Marv Peterson, Higher Education emeritus professor
Dr. Marvin W. Peterson’s career in higher education began as a doctoral student in the very program in which he spent his long and illustrious career. Upon receiving his PhD in 1968, he was immediately appointed as an assistant professor in the Center and as an assistant research scientist in the Institute for Survey Research. During his career he authored, co-authored or edited several books and more than 150 publications, and led or collaborated on 20 government and foundation research grants. His research was shaped by the open systems approach that Robert Kahn and Daniel Katz introduced in their landmark Social Psychology of Organizations that examined the influence of external factors on institutions. Over the course of four decades, Dr. Peterson studied the organizational behavior of colleges and universities to understand the influence of growth of state agencies and the advent of increased Black student enrollment in the 1970s, the advent of growth of data systems and information technology in the 1980s, the emphasis on teaching and learning and then assessment in the late 1980s and 90s and then on the transformation of institutions especially in developing countries in the late 1990s and early 2000s.

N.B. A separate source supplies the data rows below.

The (100) surface plane of Sr2NiH5 in No. 107 (5.2 Å slab) was studied in HSE, where its calculated energy gap equals 0.00 eV.
Within r²SCAN, a neutral Te monovacancy (next to 3 Be and 1 Hg) in Be3HgZn2Te6 in No. 156 (supercell of 36 atoms) is found to have an avg. 1NN radial relaxation around the defect (+ outward, − inward) of -0.397 Å and a displacement d_max of the most displaced host atom of 2.821 Å.
A Pb-for-Sn substitution in Zr5Sn3C in No. 193 (1/12 substitution) was studied in PET-MAD-S 1.6 (machine-learned potential), where its energy of substitution equals 0.65 eV.
CaZrSi2O7 in C2 was studied in GGA-PBEsol, where its volume per atom equals 12.4 Å^3/atom. Experiment gives CaZrSi2O7 (C2) a volume of 12.38 Å³/atom (diffraction).
Within r²SCAN+D3(BJ)-ATM, the neutral Ag self-interstitial in AgNCO in No. 63 (32-atom supercell, referenced to the pure elements) is found to have a formation enthalpy of 2.07 eV.
The (11-20) surface plane of Pt2PdNi3 in No. 156 (8.0 Å slab) was studied in GGA-PBEsol, where its E_surf equals 2.27 J/m².
Within HISS, the (010) surface plane of iridium diphosphide in No. 14 (5.8 Å slab) is found to have a calculated energy gap of 1.12 eV. Measurements on bulk IrP2 (arsenopyrite, P21/c) find an optical gap of 1.1 eV (single crystal, 295 K, contains 0.24 wt% Sn and 0.006 wt% Cu, optical absorption).
ordered Co3Al1.5Ga2.5 in No. 6 was studied in N12 (remark: doubtful: it includes the strain energy of another functional's geometry), where its formation energy per atom equals -0.49 eV/atom.
The (100) surface of SrYAgSe3 in P21/m (8.0 Å film) was studied in GGA-PBEsol, where its conduction band minimum below the vacuum level equals 4.17 eV.
Within GGA-PBEsol, a Mn-for-Pt substitution in L12 TiPt3 (1/24 substitution) (remark: doubtful) is found to have a cell spin magnetic moment of 1.901 μ_B.
Within AM05, a S-for-As substitution in CuGa3As2Te2 in No. 115 (1/8 substitution) is found to have a calculated HOMO-LUMO gap of 0.000 eV.
CdZn2O3 in Cc was studied in GGA-PBEsol, where its calculated HOMO-LUMO gap equals 0.097 eV.
A neutral Pd monovacancy (next to 8 Pd and 4 Ta) in TaPd6Bi in No. 123 (supercell of 32 atoms) was studied in HSE, where its density of states within about 0.4 eV of the Fermi energy equals 0.445 states/eV per atom.
Within r²SCAN, the (010) surface plane of Zr2CrN3 in No. 71 (9.0 Å slab) is found to have a mean nearest-neighbor separation of 2.157 Å, a z_max − z_min of the slab's atomic positions of 6.940 Å and a shortest nearest-neighbor distance of 2.100 Å.
Within HSE06@PBE, a sheet of ordered Hf0.5Zr0.5S0.5Se1.5 in No. 8 (1-layer slab) is found to have a calculated minimum vertical band gap of 1.522 eV.
The (100) surface plane of Mn2Ga5 in No. 127 (8.7 Å slab) was studied in r²SCAN+rVV10, where its density of states within about 0.2 eV of the Fermi energy equals 0.425 states/eV per atom, its near-EF spin polarization equals -16.18 % and its maximum spin magnetic moment on a single atom equals 3.780 μ_B.
A neutral P monovacancy in SrCuP in No. 187 (24-atom supercell, referenced to the pure elements) was studied in r²SCAN+SOC, where its formation enthalpy equals 3.77 eV.
Within r²SCAN, the (11-20) surface plane of TiVN in No. 156 (7.2 Å slab) (remark: doubtful) is found to have a WF of 3.25 eV.
Within r²SCAN+rVV10, a neutral Cu monovacancy in Ag7Cu in No. 139 (32-atom simulation cell, Ag-rich chemical potentials) is found to have a formation enthalpy of 0.94 eV.
Within vdW-DF-C09, a Hf-for-Nb substitution in Mg2ScNbO6 in No. 146 (1/4 substitution) is found to have a cell spin magnetic moment of 1 μ_B and a maximum spin magnetic moment on a single atom of 0.149 μ_B.
Within HSE, the (11-20) surface plane of BaRh2Sb in No. 166 (9.0 Å slab) (remark: doubtful) is found to have a conduction band minimum below the vacuum level of 3.03 eV.
Within PET-MAD-S 1.6 (machine-learned potential), 4H-germanium in No. 194 is found to have a volume per atom of 23.0 Å^3/atom. As measured, Ge (Fd-3m) has a volume of 22.64 Å³/atom (298 K, diffraction).
The (010) surface of Ba2SbSnP in P21/m (9.2 Å film) was studied in HSE, where its E_surf equals 0.45 J/m².
Within DFT-LDA, the (10-10) surface of Mg3IrCu2 in P-3m1 (7.6 Å film) is found to have a WF of 3.61 eV.
Within r²SCAN, Mg5Pd in No. 123 is found to have a formation energy per atom of -0.25 eV/atom.
Ti4CoCu3 in P4mm was studied in SG4, where its density of states within about 0.4 eV of the Fermi energy equals 0.925 states/eV per atom.
Within MS-PBEl, the (110) surface plane of Hf2ZnIn in No. 123 (8.5 Å slab) is found to have a WF of 3.83 eV.
The (100) surface plane of CrFeCo2 in No. 119 (5.2 Å slab) was studied in GGA-PBEsol (remark: doubtful), where its mean nearest-neighbor separation equals 2.412 Å, its z_max − z_min of the slab's atomic positions equals 3.467 Å and its shortest nearest-neighbor distance equals 2.381 Å.
Within GGA-PBEsol, the (001) surface plane of Sc6Ru5Sn in No. 71 (20.3 Å slab) is found to have a calculated energy gap of 0.00 eV.
Within r²SCAN+SOC, Ni3Cu3Al2 in R3m is found to have a density of states within about 0.4 eV of the Fermi energy of 0.517 states/eV per atom.
A Hf-for-La substitution in double perovskite lanthanum zinc titanate (1/8 substitution) was studied in r²SCAN, where its cell spin magnetic moment equals 1 μ_B and its maximum spin magnetic moment on a single atom equals 0.625 μ_B.
Within HSEsol, TaNi3 in No. 194 is found to have a density of states within about 0.4 eV of the Fermi energy of 0.303 states/eV per atom.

In 1978, he was selected as one of Change magazine's "100 Young Leaders of the Academy." He was a visiting scholar at National Center for Higher Education Management Systems and was awarded a Fulbright travel grant to study the structure and function of German higher education. He also served as a visiting faculty member or consultant at numerous universities, for several state systems of higher education and for many countries attempting to develop their higher education institutions or systems. The latter included projects in Australia, Brazil, the Netherlands, the People's Republic of China, Germany, Russia, Kyrgyzstan, Uruguay, and Hungary.
Dr. Peterson received three recognitions from the Association for Institutional Research: the Distinguished Member Award for contributions to the field of institutional research, the Outstanding Service award in 1988, and the Sidney Suslow Award for scholarly contribution in 1997. In 1991, he received both the Distinguished Service Award and the Founders Award for distinguished achievement from the Society for College and University Planning.

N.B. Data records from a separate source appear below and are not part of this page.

{"formula": "BaCF", "sg": "C2/m", "xc": "DFT-r2SCAN", "total (electronic + ionic) dielectric constant": 8}
{"formula": "CaMg7O8", "sg": "P3m1", "xc": "DFT-PBEsol", "bulk modulus B [GPa]": 97}
{"formula": "AuVO3", "sg": "R-3", "xc": "BLYP", "ΔHf [eV per atom]": -1.6}
{"formula": "In7Zn2", "sg": "P-31m", "xc": "DFT-PBEsol", "mass density [g/cm³]": 7.378, "average nearest-neighbour interatomic distance [Å]": 2.937, "unit cell dimension a [Å]": 5.936, "c lattice constant [Å]": 6.893, "mean Zn-site bond distance (CN = 12) [Å]": 3.177}
{"formula": "Ti3NbCu2", "sg": "P4/mmm", "case": "on the lattice of Ti3NbPd2", "xc": "PBEsol+SOC", "magnetization M [μ_B/atom]": 0.2}
{"formula": "TaPbP", "sg": "P4/nmm", "xc": "PET-MAD-S 1.6 (machine-learned potential)", "ΔHf [eV per atom]": 0.4}
{"formula": "La3YO", "sg": "Pm-3m", "xc": "AM05", "computed Eg [eV]": 0.0}
{"formula": "zinc-blende cadmium telluride", "sg": "F-43m", "xc": "AFQMC", "energy of cohesion [eV per atom]": 2.289, "lab value": "cohesive energy 2.06 eV per atom (heats of formation)"}
{"formula": "Y2SnAlC", "sg": "P4/mmm", "xc": "DFT-HSE06", "volume [Å³ per atom]": 20}
{"formula": "Zn4HfSn3O12", "sg": "P-1", "xc": "r2SCAN+D3(BJ)", "remark": "doubtful: it includes the strain energy of another functional's geometry", "ΔHf [eV per atom]": -2.0}
{"formula": "Co3NiFe4", "sg": "Im-3m", "xc": "DFT-HSE06", "remark": "without LO-TO splitting", "ω_max(Γ) [cm-1]": 300}
{"formula": "bismuth diselenide", "sg": "Ibam", "xc": "DFT (LDA)", "volume [Å³ per atom]": 27}
{"formula": "Ga2Al2P3Sb", "sg": "Cmm2", "xc": "PET-OMAD-S (machine-learned potential)", "Voigt–Reuss–Hill shear modulus [GPa]": 38.67, "Young's modulus (Voigt–Reuss–Hill average) [GPa]": 98.19, "Γ-point frequency of the computational cell's topmost phonon branch [cm-1]": 404.6, "Hill-averaged Poisson ratio": 0.270, "empirically estimated Vickers hardness [GPa]": 5.839, "longitudinal wave speed cL in a polycrystal [km/s]": 5.667}
{"formula": "Mg4HfSnO8", "sg": "F-43m", "xc": "WC", "volume [Å³ per atom]": 12}
{"formula": "Mg2STe", "sg": "I-42d", "case": "at 3 GPa", "xc": "DFT-r2SCAN", "volume [Å³ per atom]": 26}
{"formula": "Zr3FeO", "sg": "Pm-3m", "xc": "DFT-r2SCAN", "remark": "not the ground state", "volume [Å³ per atom]": 17}
{"formula": "AlNbO4", "sg": "F-43m", "xc": "DFT (LDA)", "lowest optical-branch frequency at the BZ center (negative for an imaginary mode) [cm-1]": -36.63}
{"formula": "hexagonal close-packed lutetium", "case": "+3% biaxial strain parallel to (11-20)", "xc": "HSE12", "volume [Å³ per atom]": 32, "lab value": "unstrained Lu (P63/mmc): volume 29.50 Å³/atom (diffraction)"}
{"formula": "ZrIr2Pd", "sg": "P4/mmm", "xc": "DFT-HSE06", "ΔHf [eV per atom]": -0.8}
{"formula": "ScGaAlN3", "sg": "I4mm", "case": "+0.8% [001] uniaxial strain", "xc": "PBEsol on HSE06 bands + SOC", "isotropic average of the electron mobility at T = 300 K [cm²/(V s)]": 232.0, "longitudinal electron mobility (parallel to stress, 300 K) [cm²/(V s)]": 1.241, "electron mobility μe at 300 K averaged over directions normal to the stress axis [cm²/(V s)]": 347.4, "direction-averaged hole drift mobility at 300 K [cm²/(V s)]": 176.7, "μh along the stress axis at 300 K [cm²/(V s)]": 78.37, "average μh normal to the stress axis at 300 K [cm²/(V s)]": 225.9}
{"formula": "HfTiPt2W2", "sg": "Imm2", "xc": "HSE03", "lowest optical-branch frequency at the BZ center (negative for an imaginary mode) [cm-1]": 19.99}
{"formula": "Li2PtH6", "sg": "Fm-3m", "case": "+3.6% biaxial strain in the (001) plane", "xc": "DFT (LDA)", "remark": "without LO-TO splitting", "ω_max(Γ) [cm-1]": 2134}
{"formula": "LaCo2Ag", "sg": "P4/mmm", "xc": "PBEsol+DMFT", "largest local d moment surviving at long times in the paramagnet [μ_B]": 0.740, "largest instantaneous d-electron local moment [μ_B]": 1.506, "mass enhancement factor": 2.385}
{"formula": "Hf4Si3Ge", "sg": "Pm", "xc": "WC", "remark": "doubtful: it includes the strain energy of another functional's geometry", "excess enthalpy over a mechanical mixture of Pnma HfSi and Pnma HfGe [meV per atom]": 7.876}
{"formula": "KAgAl2S4", "sg": "I-42m", "xc": "evGW0@r2SCAN", "computed Eg [eV]": 3.6}
{"formula": "InAl2BP4", "sg": "R3m", "xc": "DFT (LDA)", "ΔHf [eV per atom]": -0.2}
{"formula": "Sc2HfVO", "sg": "P4/mmm", "xc": "DFT-HSE06", "remark": "not the ground state", "D(E) averaged from about 0.2 eV below to about 0.2 eV above EF [states/eV per atom]": 0.496, "degree of spin polarisation around EF [%]": -37.48, "max. atomic spin moment ms [μ_B]": 2.700}
{"formula": "MgInGaHfO6", "sg": "R3", "xc": "DFT-PBEsol", "mean electronic dielectric constant ε∞": 4.438, "zero-frequency electronic refractive index (directional average)": 2.107, "double refraction (ne − no)": -0.054}
{"formula": "Co4Ni4AsP3", "sg": "I4mm", "case": "at 5 GPa", "xc": "DFT-r2SCAN", "unit cell dimension a [Å]": 4.876, "c lattice constant [Å]": 11.11, "mass density [g/cm³]": 8.026, "average nearest-neighbour interatomic distance [Å]": 2.161, "shortest center-to-vertex distance in the As coordination polyhedron [Å]": 2.197, "longest As bond length in the first coordination shell [Å]": 2.516}
{"formula": "WSTe", "sg": "R3m", "xc": "r2SCAN+rVV10", "volume [Å³ per atom]": 22}
{"formula": "wurtsalt ZnZrN2", "sg": "P3m1", "case": "+3% biaxial strain parallel to (0001)", "xc": "HSE06+BSE", "index of refraction at 589 nm (excitons included)": 3.093}
{"formula": "Si5C3Ge2", "sg": "Imm2", "xc": "DFT-PBEsol", "unit cell dimension a [Å]": 3.108, "lattice constant b [Å]": 18.45, "c lattice constant [Å]": 4.636, "mass density [g/cm³]": 4.019, "average nearest-neighbour interatomic distance [Å]": 1.997, "mean interatomic distance between germanium and its 4 nearest neighbouring atoms [Å]": 2.411}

In addition to these professional accolades, Dr. Peterson also served as president of the Association for the Study of Higher Education, the Association for Institutional Research, and the Society of College and University Planning. In 2002, in recognition of these many contributions, he received the Bowen Distinguished Career Award from the Association for the Study of Higher Education. He served as CSHPE director from 1976 to 1996 and is the longest serving director of the program.

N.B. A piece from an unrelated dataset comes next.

According to r2SCAN+D3(BJ), the (111) surface of Au (Fm-3m) (7.1 Å film) (remark: doubtful: it includes the strain energy of another functional's geometry) has a surface energy of 1.2 J/m². Experimentally, Au (fcc, Fm-3m) has a mean surface energy of 1.4 J/m². At the r2SCAN meta-GGA level, the (110) face of β-HgS (F-43m) (4.2 Å film) shows a surface energy of 0.2 J/m². According to DFT-LDA, the (10-10) surface of C14 Laves phase TiFe2 (P63/mmc) (4.0 Å film) has a surface energy of 3.3 J/m². At the DFT (PBE) level, the (001) surface of Cu2Al3 (Immm) (20.8 Å film) (remark: doubtful: it includes the strain energy of another functional's geometry) shows a surface energy of 0.8 J/m². At the r2SCAN meta-GGA level, the (11-20) face of Ge3SSeTe (P3m1) (9.9 Å film) (remark: doubtful: it includes the strain energy of another functional's geometry) shows a surface energy of 0.2 J/m². According to MEAM (force field), the (110) face of MoPt2-type VNi2 (8.1 Å film) has a surface energy of 2.0 J/m². At the DFT (PBEsol) level, the (11-20) face of GePbCSn (R3m) (8.1 Å film) shows a surface energy of 0.7 J/m². According to r2SCAN+D3(BJ), the (11-20) surface of wurtzite AlP (P63mc) (7.7 Å film) (remark: doubtful: it includes the strain energy of another functional's geometry) has a surface energy of 1.1 J/m². At the EAM (force field) level, the (001) surface of NiAl (P213) (11.6 Å film) shows a surface energy of 1.8 J/m². At the DFT (PBEsol) level, the (100) surface of RuO2 (P42/mnm) (6.7 Å film) shows a surface energy of 1.7 J/m². According to PW91, the (110) surface of Fe (Fm-3m) (3.6 Å film) (remark: doubtful) has a surface energy of 3.4 J/m². In the lab, Fe (δ, Im-3m) shows a mean surface energy of 2.08 J/m² (solid at melting point). According to DFT (PBE), the (010) face of NbMo (Cmmm) (18.2 Å film) (remark: doubtful: it includes the strain energy of another functional's geometry) has a surface energy of 2.4 J/m². According to MACE-MPA-0 (machine-learned potential), the (0001) face of β-Si3N4 (7.3 Å film) has a surface energy of 2.7 J/m². When Si3N4 (phase not stated) is measured, the mean surface energy is 1.8 J/m² (powder, clean, not oxidised). At the r2SCAN meta-GGA level, the (010) surface of TiIrSi2 (Pmc21) (4.7 Å film) (remark: doubtful: it includes the strain energy of another functional's geometry) shows a surface energy of 1.5 J/m². At the PBE+D3 level, the (11-20) face of GaAlPSb (R3m) (6.2 Å film) (remark: doubtful: it includes the strain energy of another functional's geometry) shows a surface energy of 0.7 J/m². According to SevenNet-l3i5 (machine-learned potential), the (010) face of β-WP2 (5.6 Å film) has a surface energy of 0.6 J/m². According to vdW-DF2, the (10-10) face of HfN (P6_3/mmc) (8.2 Å film) (remark: doubtful: it includes the strain energy of another functional's geometry) has a surface energy of 1.7 J/m². At the DFT (PBEsol) level, the (10-10) surface of NiFe (R-3m) (4.3 Å film) shows a surface energy of 2.6 J/m². At the DFT (PBE) level, the (11-20) face of YSc (P-6m2) (6.9 Å film) (remark: doubtful: it includes the strain energy of another functional's geometry) shows a surface energy of 1.2 J/m². According to DFT (PBE), the (10-10) face of V3CN2 (P-3m1) (10.1 Å film) has a surface energy of 2.1 J/m². At the PBE+D3(BJ) level, the (11-20) face of CSi3 (P3m1) (5.1 Å film) (remark: doubtful: it includes the strain energy of another functional's geometry) shows a surface energy of 1.2 J/m². According to DFT (PBEsol), the (100) face of TiVO4 (I-4m2) (7.5 Å film) (remark: doubtful: it includes the strain energy of another functional's geometry) has a surface energy of 0.6 J/m². According to BLYP, the (11-20) face of WMoC2 (P-6m2) (5.8 Å film) (remark: doubtful: it includes the strain energy of another functional's geometry) has a surface energy of 3.0 J/m². According to EAM (force field), the (100) face of CuAl6 (C2/m) (8.9 Å film) has a surface energy of 1.1 J/m². At the DFT (PBE) level, the (11-20) face of PbGe3 (P3m1) (10.5 Å film) (remark: doubtful: it includes the strain energy of another functional's geometry) shows a surface energy of 0.5 J/m². According to DFT (PBEsol), the (100) surface of FePtPd2Ni2 (C2) (8.7 Å film) has a surface energy of 1.8 J/m². According to r2SCAN+D3(BJ), the (010) face of Al3NPSb (Cm) (5.4 Å film) (remark: doubtful: it includes the strain energy of another functional's geometry) has a surface energy of 0.9 J/m². At the MACE-MPA-0 (machine-learned potential) level, the (100) surface of W2MoSi6 (C2/m) (11.8 Å film) shows a surface energy of 2.3 J/m². According to MEAM (force field), the (001) face of Pt (4.0 Å film) has a surface energy of 2.3 J/m². In the lab, Pt (Fm-3m) shows a mean surface energy of 2.49 J/m² (by extrapolating the liquid's surface tension to 0 K). According to DFT (PBE), the (110) face of Pb7S6Se (C2/m) (8.3 Å film) has a surface energy of 0.3 J/m². At the r2SCAN meta-GGA level, the (010) surface of PbZnO2 (P21/m) (9.2 Å film) (remark: doubtful: the cells may differ in a second way, such as a distortion that only some of them made, so their differences needn't come from the stated change) shows a surface energy of 0.4 J/m². According to DFT (PBEsol), the (010) surface of CdP4 (P21/c) (5.1 Å film) (remark: doubtful: the cells may differ in a second way, such as a distortion that only some of them made, so their differences needn't come from the stated change) has a surface energy of 0.9 J/m².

Dr. Peterson recalls the most fulfilling aspects of serving as Center Director: working with doctoral advisees, expanding the representation of minoritized faculty (in 1976 there was only one woman and one faculty of color) and student body, maintaining the Centers top ranking among higher education programs, guiding the Center successfully through the University’s School of Education “Down Sizing Review” in the 1980s, and assisting in preparing for and participating in successful applications for two national Center grants—NCRIPTAL and the multi-institutional NCPI project.